On the big screen, the teenaged Ann Blyth was nominated for Best Supporting Actress for her role as Veda. But, because of the limits placed on her character by Wald, Blyth can’t do much more than portray her as simply petulant. 

Cain’s vision of her talent, in contrast, permitted infinitely greater complexity—and the chilling realization, as the novel ends, that an entertainer of great talents and sociopathic instincts was about to be let loose on the world. That is just one reason why Laura Lippman, in a 2006 essay for Slate, writes that Cain’s book “delivers much more of a wicked kick than expected, especially if you've been raised on the saccharine pieties of the film.”

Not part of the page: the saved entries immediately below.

Calculated properties

* Mg2Zn3S4Te (R3m): r2SCAN mean atomic volume 22.6 Å^3/atom
* ordered Mg0.4Cd0.6S (#160), at 1 GPa: HSE06 calculated electronic band gap 2.76 eV
* Al5N2As3 (#44): mBEEF mean atomic volume 16.7 Å^3/atom
* K2SiP2 (#72): r²SCAN+D3(BJ) ΔHf -0.63 eV atom⁻¹
* RuIr (Pmma): r2SCAN DOS within ~0.2 eV of EF 0.878 states/eV per atom, avg. Fermi velocity vF 5.257 10⁵ m/s, intraband plasma frequency ωp (isotropic average) 8.309 eV, directionally averaged resistivity–mean free path product 4.899 10⁻¹⁶ Ω m²
* Pb3HgTe4 (C2/m): PET-OMAD-S (machine-learned potential) frequency of the lowest Γ-point optical mode (negative values denote imaginary frequencies) 27.74 cm⁻¹
* Ga3SbS3 (#8): LDA mean atomic volume 23.8 Å^3/atom
* Ag2Mg (#15): HSE06 (remark: doubtful: it includes the strain energy of another functional's geometry) ΔHf -0.16 eV atom⁻¹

Compound, Symmetry, Method, Remark, Ratio of bulk modulus to shear modulus, Longitudinal sound velocity [km s⁻¹], Transverse acoustic velocity [km s⁻¹], Mean sound speed [km s⁻¹], θD [K], Theoretical minimum κL [W/(m K)], experimental value
Ba2Sb2O7, Imma, r²SCAN, -, 1.82, 6.13, 3.45, 3.84, 465, 1.2, -
Mg2ZnGa, Amm2, r²SCAN, "metallic, and in good metals electrons carry most of the heat", 1.73, 4.87, 2.78, 3.09, 349, 0.83, -
LaFe4Sb12, Im-3, r²SCAN, "metallic, and in good metals electrons carry most of the heat", 1.15, 4.46, 2.83, 3.11, 327, 0.70, "longitudinal speed of sound = 4.6 km/s (skutterudite, 298 K, 99% dense), transverse speed of sound = 2.71 km/s (skutterudite, 298 K, 99% dense), Debye temperature = 305 K"
SrV4O10, P-1, r2SCAN+U, -, 2.19, 6.44, 3.43, 3.83, 487, 1.3, -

In one sense, though, Lippman is being a little hard on the film. Its sleek storytelling and slick production values can be appreciated on their own terms. Critic James Agee noted that the most interesting part of the film was not its mystery format but its focus on class. Moreover, in a country that had just gotten used to Rosie the Riveter, it struck a chord with a public awakening to the thought of competent female performance in the workplace, and in more recent decades it has even been regarded as proto-feminist. 

But greater creative freedom and the more hospitable environment of cable TV have allowed modern viewers to appreciate Mildred Pierce on Cain’s own terms, at last.